## Work to be completed
Reproduce each entry below exactly, without omitting any.

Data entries
Content starts

Calculated properties

Task: estimate the r²SCAN result for Ag2Cs3I (space group P4/mmm, tetragonal).
Answer: calculated smallest direct gap 1.177 eV

Q: What does HSE06 give for a sheet of As5P (+0.75% biaxial strain in its plane)?
A: The calculated smallest direct gap is 0.919 eV.

Task: estimate the rVV10 result for C10H18 (space group P2_1/c, monoclinic) (at 0.5 GPa).
Answer: calculated smallest direct gap 6.094 eV

Task: estimate the EV93 result for ZrS3 (space group Cmcm, orthorhombic) (+1.5% uniaxial strain along [001], other dimensions held).
Answer: calculated smallest direct gap 1.392 eV
In experiments on unstrained ZrS3 (ZrSe3 type, P21/m), the smallest direct gap is 2.57 eV (single crystal, E perpendicular to b, optical absorption).

Q: What does HSE06 give for SnCdO3 (space group R-3c, rhombohedral)?
A: The calculated smallest direct gap is 2.465 eV and the median energy of the optical transitions is 9.876 eV.
In experiments on SnCdO3 (Pnma), the band gap is 3.0 eV (powder).

Task: estimate the evGW0@r2SCAN result for B1 KBr (+3% uniaxial strain along [111]).
Answer: calculated smallest direct gap 7.682 eV
Measurements on unstrained KBr (Fm-3m) find a band gap of 7.4 eV.

Task: estimate the HSE06 result for MgPb3Se4 (space group R-3m, rhombohedral).
Answer: calculated smallest direct gap 0.921 eV

Task: estimate the PBE0 result for Zr2TiS5Se (space group Cm, monoclinic).
Answer: calculated smallest direct gap 2.029 eV and median energy of the optical transitions 5.190 eV

Task: estimate the N12-SX result for GaHg2AgS4 (space group I-42m, tetragonal).
Answer: calculated smallest direct gap 1.156 eV

Q: What does optB88-vdW give for C8H10N2 (space group P2_1/c, monoclinic) (at 4 GPa)?
A: The calculated smallest direct gap is 5.689 eV.

Q: What does TASK give for HCl (space group Pnma, orthorhombic)?
A: The calculated smallest direct gap is 8.359 eV.

Task: estimate the HSE06 result for WScN3 (space group R3c, rhombohedral).
Answer: calculated smallest direct gap 2.551 eV

Q: What does HSE06 give for V2CaO6 (space group C2/m, monoclinic) (-0.5% uniaxial strain along [010])?
A: The calculated smallest direct gap is 4.640 eV, the energy relative to the unstrained cell is 0.205 meV/atom and the uniaxial stress, positive in tension is -0.759 GPa.

Task: estimate the evGW0@r2SCAN result for Al3Ga5Te3Se5 (space group P3m1, trigonal) (at 2 GPa).
Answer: calculated smallest direct gap 1.874 eV

Task: estimate the BEEF-vdW result for GeSi5 (space group P2/c, monoclinic) (+1% biaxial strain in the (001) plane).
Answer: calculated smallest direct gap 0.579 eV

Q: What does HSE06 give for Hf2Sr3Se7 (space group I4/mmm, tetragonal) (on the lattice of Ba3Hf2Se7)?
A: The calculated smallest direct gap is 1.446 eV.

Q: What does HSE06 give for Be2SSe (space group I-42d, tetragonal) (-2% biaxial strain in the (100) plane)?
A: The calculated smallest direct gap is 3.476 eV, the hole mass (harmonic mean over directions) is 0.454 m_e, the energy relative to the unstrained cell is 6.875 meV/atom and the mean in-plane stress, positive in tension is -3.559 GPa.

Q: What does HSE12s give for Sc2Mg2O5 (space group P6_3/mmc, hexagonal)?
A: The calculated smallest direct gap is 5.487 eV and the hole mass (harmonic mean over directions) is 1.591 m_e.

Task: estimate the r2SCAN0 result for ZrSrTeO6 (space group P312, trigonal).
Answer: calculated smallest direct gap 5.939 eV

Task: estimate the PBEsol result for TiAlLaO5 (space group C2/c, monoclinic) (-3% biaxial strain in the (001) plane).
Answer: calculated smallest direct gap 3.457 eV

Task: estimate the HSE06 result for Sn3Mg3Se2Te4 (space group C2/m, monoclinic).
Answer: calculated smallest direct gap 0.807 eV

Task: estimate the PBEsol result for In2GeF6 (space group C2/m, monoclinic).
Answer: calculated smallest direct gap 2.751 eV

Task: estimate the HSE06 result for InAlLa2O6 (space group R-3, rhombohedral).
Answer: calculated smallest direct gap 6.054 eV

Q: What does optB88-vdW give for C8H6Te2 (space group P2_1/c, monoclinic)?
A: The calculated smallest direct gap is 2.075 eV.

Content ends

## Written response
Calculated properties

Task: estimate the r²SCAN result for Ag2Cs3I (space group P4/mmm, tetragonal).
Answer: calculated smallest direct gap 1.177 eV

Q: What does HSE06 give for a sheet of As5P (+0.75% biaxial strain in its plane)?
A: The calculated smallest direct gap is 0.919 eV.

Task: estimate the rVV10 result for C10H18 (space group P2_1/c, monoclinic) (at 0.5 GPa).
Answer: calculated smallest direct gap 6.094 eV

Task: estimate the EV93 result for ZrS3 (space group Cmcm, orthorhombic) (+1.5% uniaxial strain along [001], other dimensions held).
Answer: calculated smallest direct gap 1.392 eV
In experiments on unstrained ZrS3 (ZrSe3 type, P21/m), the smallest direct gap is 2.57 eV (single crystal, E perpendicular to b, optical absorption).

Q: What does HSE06 give for SnCdO3 (space group R-3c, rhombohedral)?
A: The calculated smallest direct gap is 2.465 eV and the median energy of the optical transitions is 9.876 eV.
In experiments on SnCdO3 (Pnma), the band gap is 3.0 eV (powder).

Task: estimate the evGW0@r2SCAN result for B1 KBr (+3% uniaxial strain along [111]).
Answer: calculated smallest direct gap 7.682 eV
Measurements on unstrained KBr (Fm-3m) find a band gap of 7.4 eV.

Task: estimate the HSE06 result for MgPb3Se4 (space group R-3m, rhombohedral).
Answer: calculated smallest direct gap 0.921 eV

Task: estimate the PBE0 result for Zr2TiS5Se (space group Cm, monoclinic).
Answer: calculated smallest direct gap 2.029 eV and median energy of the optical transitions 5.190 eV

Task: estimate the N12-SX result for GaHg2AgS4 (space group I-42m, tetragonal).
Answer: calculated smallest direct gap 1.156 eV

Q: What does optB88-vdW give for C8H10N2 (space group P2_1/c, monoclinic) (at 4 GPa)?
A: The calculated smallest direct gap is 5.689 eV.

Q: What does TASK give for HCl (space group Pnma, orthorhombic)?
A: The calculated smallest direct gap is 8.359 eV.

Task: estimate the HSE06 result for WScN3 (space group R3c, rhombohedral).
Answer: calculated smallest direct gap 2.551 eV

Q: What does HSE06 give for V2CaO6 (space group C2/m, monoclinic) (-0.5% uniaxial strain along [010])?
A: The calculated smallest direct gap is 4.640 eV, the energy relative to the unstrained cell is 0.205 meV/atom and the uniaxial stress, positive in tension is -0.759 GPa.

Task: estimate the evGW0@r2SCAN result for Al3Ga5Te3Se5 (space group P3m1, trigonal) (at 2 GPa).
Answer: calculated smallest direct gap 1.874 eV

Task: estimate the BEEF-vdW result for GeSi5 (space group P2/c, monoclinic) (+1% biaxial strain in the (001) plane).
Answer: calculated smallest direct gap 0.579 eV

Q: What does HSE06 give for Hf2Sr3Se7 (space group I4/mmm, tetragonal) (on the lattice of Ba3Hf2Se7)?
A: The calculated smallest direct gap is 1.446 eV.

Q: What does HSE06 give for Be2SSe (space group I-42d, tetragonal) (-2% biaxial strain in the (100) plane)?
A: The calculated smallest direct gap is 3.476 eV, the hole mass (harmonic mean over directions) is 0.454 m_e, the energy relative to the unstrained cell is 6.875 meV/atom and the mean in-plane stress, positive in tension is -3.559 GPa.

Q: What does HSE12s give for Sc2Mg2O5 (space group P6_3/mmc, hexagonal)?
A: The calculated smallest direct gap is 5.487 eV and the hole mass (harmonic mean over directions) is 1.591 m_e.

Task: estimate the r2SCAN0 result for ZrSrTeO6 (space group P312, trigonal).
Answer: calculated smallest direct gap 5.939 eV

Task: estimate the PBEsol result for TiAlLaO5 (space group C2/c, monoclinic) (-3% biaxial strain in the (001) plane).
Answer: calculated smallest direct gap 3.457 eV

Task: estimate the HSE06 result for Sn3Mg3Se2Te4 (space group C2/m, monoclinic).
Answer: calculated smallest direct gap 0.807 eV

Task: estimate the PBEsol result for In2GeF6 (space group C2/m, monoclinic).
Answer: calculated smallest direct gap 2.751 eV

Task: estimate the HSE06 result for InAlLa2O6 (space group R-3, rhombohedral).
Answer: calculated smallest direct gap 6.054 eV

Q: What does optB88-vdW give for C8H6Te2 (space group P2_1/c, monoclinic)?
A: The calculated smallest direct gap is 2.075 eV.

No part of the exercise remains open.